A tired 911 dispatcher sits with her head in her hands in front of six screens.

Photo Credit: Flight Safety Net

Heat Dome 2: Dome Harder?

It won't be quite as hot, but it'll still be spicy

Can the healthcare system keep up with the heatwave?

So our late-July heat wave won’t be a heat dome. But it’ll still be hot enough to cause some trouble. And not because of the heat, but because of the healthcare system.

Paramedics have left. So many nurses are sick and burnt out that emergency rooms are closing. Dispatchers are quitting 911 because they’re overwhelmed.
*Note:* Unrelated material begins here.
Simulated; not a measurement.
{"formula": "LaY5Mg6", "space_group": "Cmmm", "property": "Bader charges", "method": {"name": "r²SCAN, with Bader's analysis of the density", "program": "our DFT code", "known_error": "In our tests on over 100 crystals, our DFT code's and VASP's mean charges of an element differed by 0.01 e in the median, and by about 0.3 e at most, in perchlorates, where our DFT code's match a calculation with all the electrons."}, "notes": ["A Bader charge is not an oxidation state: in a salt it's usually smaller, and in an alloy it also counts how the atoms share the space.", "Our own script averages the atoms' charges, and gives any maximum of the density on a bond between two like atoms of a non-metal or metalloid to those atoms.", "Electrons between the atoms, as in an electride, count as an atom's unless the density has a maximum there."], "caution": "The crystal's structure or ground state is in some doubt; see the notes after the results.", "structure": {"cell": {"a": 5.427, "b": 16.284, "c": 7.693}, "sites": [["La", "2a", 0, 0, 0], ["Y", "2d", 0, 0, 0.5], ["Y", "4i", 0, 0.3318, 0], ["Y", "4j", 0, 0.3364, 0.5], ["Mg", "4l", 0, 0.5, 0.255], ["Mg", "8n", 0, 0.1694, 0.2559]], "relaxed_in": "r²SCAN", "starting_structure": "a calculated one from the Alexandria database"}, "values": {"mean_charges_e": {"La": 0.58, "Y": 0.99, "Mg": -0.92}, "mean_basin_volumes_Å3": {"La": 32.0, "Y": 24.2, "Mg": 31.2}}, "ground_state": {"method": "r²SCAN", "program": "our DFT code", "energy_above_hull_meV_per_atom": 6, "magnetic_order": "ferrimagnetic", "kind_of_order_is_decided_in_this_method": false}, "notes_on_the_results": {"notes": ["The remaining notes are on the crystal's structure and ground state.", "The magnetic order is undecided, since the lowest states are too close to rank with confidence. DFT often gives a metal weak moments that the real one lacks, so this one's may not be real."]}, "run_times": {"this_property": ["Our DFT code, r²SCAN single point with Bader charges (12 atoms, 270 k-points, spin-polarised): 51 s on 16 vCPUs (AMD EPYC)."]}}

Ian Tait is an advanced care paramedic in BC. “I don’t want to be dramatic about it, but there’s a very real and likely threat that you’re going to call 911 and there could not be an ambulance coming,” he told Global News.
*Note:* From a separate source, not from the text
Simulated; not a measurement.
{"formula": "Ni12Ga3Sn", "space_group": "P4/mmm", "property": "magnetic ground state among collinear orders", "method": {"name": "r²SCAN", "program": "dft", "known_error": "On metals of V to Ni other than oxides and halides in our tests, it told rightly whether a magnet has a net moment or is an antiferromagnet in 82 of 96, made strong magnets' net moments 14% too large on average, and gave moments to 13 of 22 that have no magnetic order. Its competing phases and elements may have used any of our builds. Put on one zero, their energies agreed within 0.13 meV per atom in nine of ten, but about one magnetic run in fifty ended in another state."}, "notes": ["The moments are spins alone, and a site's is that within a sphere whose radius is about 0.4 of its atom's shortest bond.", "A label such as Ni1 counts that element's sites, in the structure's order.", "The values with spin–orbit coupling rest on a further run, with no atom moved and the spins started along c. All the others leave it out.", "Moments that are too large can reverse the polarisation's sign, as they do in iron.", "In our tests r²SCAN made most magnetic metals' net moments too large, a few by over half. A weak moment can be several times too large, and even a large one may not be real."], "caution": "Some of these results are doubtful; see the notes after them.", "values": {"magnetic_order": "ferromagnetic", "kind_of_order_is_decided_in_this_method": false, "net_moment_μB_per_formula_unit": 3.17, "magnetisation_T": 0.2, "site_moments_μB": {"Ni1": 0.38, "Ni2": 0.07, "Ni3": 0.42, "Ni4": 0.38, "Ni5": 0.25}, "spin_polarisation_at_fermi_level_percent": -62, "with_spin_orbit": {"sizes_of_spin_moments_μB": {"Ni": {"from": 0.05, "to": 0.4}}, "net_spin_moment_μB_per_formula_unit": 3.02}, "without_it_on_the_same_k_points": {"sizes_of_spin_moments_μB": {"Ni": {"from": 0.05, "to": 0.41}}, "net_spin_moment_μB_per_formula_unit": 3.04}, "list_of_orders": [{"order": "spins opposed in none of the Ni1–Ni4 pairs at 2.50 Å and all of the Ni5–Ni5 pairs at 3.82 Å", "energy_meV_per_magnetic_atom": 0.0}, {"order": "parallel spins", "energy_meV_per_magnetic_atom": 0}, {"order": "spins opposed in half of the Ni1–Ni4 pairs at 2.50 Å and all of the Ni5–Ni5 pairs at 3.82 Å", "energy_meV_per_magnetic_atom": 6.9}]}, "structure": {"cell": {"a": 3.591, "c": 14.214}, "sites": [["Ni", "1a", 0, 0, 0], ["Ni", "1b", 0, 0, 0.5], ["Ni", "2g", 0, 0, 0.2446], ["Ni", "4i", 0, 0.5, 0.1223], ["Ni", "4i", 0, 0.5, 0.3658], ["Ga", "1c", 0.5, 0.5, 0], ["Ga", "2h", 0.5, 0.5, 0.244], ["Sn", "1d", 0.5, 0.5, 0.5]], "relaxed_in": "r²SCAN", "starting_structure": "a calculated one from the Materials Project"}, "ground_state": {"method": "r²SCAN", "program": "dft", "energy_above_hull_meV_per_atom": 8}, "notes_on_the_results": {"notes": ["By their coarse meshes of k-points, the list's energies can be several meV off.", "The polarisation is averaged over about 0.1 eV, and is negative since it favours the minority spin.", "The magnetic order is undecided, since the lowest states are too close to rank with confidence. One of them has opposed spins and no net moment, and the values are for another. DFT often gives a metal weak moments that the real one lacks, so this one's may not be real.", "This is the lowest state found from 35 collinear starts. The list's distances and energies, per magnetic atom, are from rougher runs with fewer k-points, on the structure relaxed from parallel spins. With the full k-points, and relaxed only where that promised a gain, the best other state lies 0.3 meV per magnetic atom higher. The list leaves out the state without moments, which lies at +24. The atoms that count as magnetic here are 11/12 of the Ni."]}}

Tait was on call last year during the heat dome. In that week, roughly 600 people died from heat stress. He said those terrible days led to an even worse night: ambulance services basically collapsed.
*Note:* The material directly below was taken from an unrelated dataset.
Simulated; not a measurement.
{"formula": "RbRhIO6", "space_group": "P312", "property": "band gap", "method": {"name": "HSE06, without phonons or spin–orbit coupling", "program": "dft", "known_error": "In our one test on a magnet of a 4d or 5d metal HSE06's gap was about 2 eV wider than the measured one, and in 44 magnetic insulators of 3d metals it missed by 0.7 eV on average."}, "notes": ["The least direct gap is taken within one spin.", "Spin–orbit coupling, which is left out, may change this gap.", "An atomic sphere holds only a third to three quarters of a 4d or 5d ion's spin.", "The remaining notes are on the crystal's structure and ground state.", "The magnetic orders were compared without spin–orbit coupling, which is strong on Rh, and can change which is lowest.", "r²SCAN can choose the wrong magnetic order, or give one to a crystal that really has none."], "caution": "The crystal's structure or ground state is in some doubt; see the notes after the results.", "values": {"band_gap_eV": 1.84, "gap_type": "indirect", "valence_top_at": "M", "conduction_bottom_at": "Γ", "least_direct_gap_eV": 1.89, "least_direct_gap_at": "M", "band_gap_with_spin_orbit_eV": null, "sizes_of_the_largest_moments_within_atomic_spheres_μB": {"Rh": 0.53, "O": 0.13}}, "structure": {"cell": {"a": 5.174, "c": 6.39}, "sites": [["Rb", "1a", 0, 0, 0], ["Rh", "1d", "1/3", "2/3", 0.5], ["I", "1f", "2/3", "1/3", 0.5], ["O", "6l", 0.3831, 0.0116, 0.6689]], "relaxed_in": "r²SCAN", "starting_structure": "a calculated one from the Open Quantum Materials Database"}, "ground_state": {"method": "r²SCAN", "program": "dft", "energy_above_hull_meV_per_atom": 52, "band_gap_eV": 0.41, "band_gap_with_spin_orbit_eV": 0.4, "magnetic_order": "ferromagnetic", "kind_of_order_is_decided_in_this_method": false}, "notes_on_the_results": {"notes": ["Both edges belong to the minority spin.", "HSE06 with spin–orbit coupling isn't set up here for magnets. The change that the coupling makes in r²SCAN would leave a gap of 1.84 eV, but what it does to this partly filled shell there needn't hold in HSE06.", "The remaining notes are on the crystal's structure and ground state.", "The magnetic order is undecided, since the lowest states are too close to rank with confidence.", "A distortion to a lower symmetry strains the crystal by up to 1.7% and shifts atoms by up to 0.06 Å, which is averaged out in the structure that is given."]}, "run_times": {"this_property": ["HSE06 single point with band energies (9 atoms, 48 k-points, bands at 3 k-points, spin-polarised): 26 s on 16 vCPUs (Intel Xeon)."]}}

“Some of my colleagues have never experienced a night like that,” Tait said.

“The 911 systems, our ability to respond, to triage high acuity calls, low acuity calls, essentially just got put on the back burner for a significant amount of time. So there were some very significant and tough decisions that had to be made that night by our dispatchers, for sure.”

The provincial government has brought in a heat alert system in response to last year’s heat dome.

But an alert system isn’t the same as properly supporting the healthcare system. It’s not the same as funding paramedics and emergency services.

And it’s not the same as giving people what they need to keep cool. Most of the folks who died in the heat dome died alone in their homes.

Gabrielle Peters is a disabled writer and analyst. She helped write the coroner’s report that showed how many people died in the heatwave.

But she quit because she didn’t see enough willingness to help the province’s most vulnerable people.

“People did not die because they didn’t have enough communications materials. People died because they were unable to escape the heat,” Peters told CBC.

It’s supposed to get into the high 20s and low 30s on VanIsle this week. What can you do to help your loved ones?

Get your older folks into some air conditioning. Go visit your sick loved ones and make sure they’re okay. Cool your kids down in a sprinkler or lake.

We might not be able to rely on emergency services, but we can still take care of each other.